::: EXCERPTED PASSAGE

Streams Loop-Around driver...

[Geoff Kuenning]

In article <1341 at cadovax.UUCP> mitchell at cadovax.UUCP (Mitchell Lerner) writes:

> Is the Loop-Around driver as shown in the the System V version 3 Streams 
> Programmers Guide in chapter 12 a way that I can do inter-process 
> communication?  I'm not sure that you can actually open the driver from streams
> on two separate processes (or more?) and have the driver connect the two 
> streams.  Can I use this type of Streams driver as the basis for an inter-
> process communications facility?

Yes, except that you are better off using the "stream pipe" driver, "sp.c",
that comes with V.3.  Sp.c works by cross-linking stream structures, so it
is more efficient.

The sp driver performs the cross-link when an M_PROTO (I think that's
the right one) control message is sent.  The control message contains
a pointer to the other stream which is to be cross-linked;  this pointer
is generated using the I_PASSFP (pass file pointer) ioctl.  (The details
are undocumented;  what you need to know is that the message contains
the file pointer at offset zero and nothing else.)

The tricky part is that I_PASSFP needs to be sent by someone who has
an fd for the relevant stream.  To make things clearer, here is the
single-process case (the funny ioctl syntax is because the info actually
goes through a structure, and I don't remember details):

	fd 4 (e.g.)			    fd 5 (e.g.)

::::::

• _EXERCISE GOAL_:
Use the post on the Streams Loop-Around driver to answer these short questions.
(a) In which chapter of the Programmers Guide is the Loop-Around driver shown, according to Mitchell Lerner?
(b) How does sp.c work, in the words of the reply?
(c) At what offset does the control message contain the file pointer?

::: MATERIAL SUPPLIED

First-principles data

formula  symmetry  case  method  result
LiCaNi2As2  P-3m1  -  DFT-r2SCAN  bulk modulus K 87 GPa
Mg5SeS4  R-3m  -  DD-RSH-CAM with spin-orbit coupling  calculated excess of the smallest direct bandgap over the fundamental bandgap at the DD-RSH-CAM level 0.91 eV
Hf4N3(001) slab  C2/m  slab: large  DFT-r2SCAN  DFT-r2SCAN adsorption energy of atomic hydrogen -1.298 eV
Ga6S7  P2_1/m  -  r2SCAN+rVV10  magnetic moment per atom 0.0 Bohr magnetons per atom
HfZrC2  P4/mmm  -  RPBE  DFT (RPBE) adsorption energy for O* 0.00 eV
BaMn2As2  I4/mmm  -  DFT-r2SCAN  shear modulus 30 GPa; Young's modulus 74 GPa
Hf2Ni2Pd(310) slab  P4/mbm  NM calculation  DFT-r2SCAN  specific surface energy 2.1 J m-2
FeGa31Sb24As8  Cm  -  r2SCAN+rVV10  shear modulus 36 GPa; Young's modulus 90 GPa
HfNi4Au(100) slab  F-43m  NM calculation  DFT-PBEsol  electron work function 5.0 eV
V3Zn3N  Fd-3m  -  DFT-r2SCAN  energy cost of the most favourable interchange of two atoms of different species 2.69 eV
Ti4SnO10  P-1  -  G0W0 from r2SCAN  calculated difference between the direct and fundamental G0W0 band gaps without excitonic effects 0.00 eV
Ag7Al3  C2/m  -  DFT-r2SCAN  ΔEf 0.0 eV per atom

::::::

• _YOUR RESPONSE_:
(a) Chapter 12
(b) By cross-linking stream structures
(c) Offset zero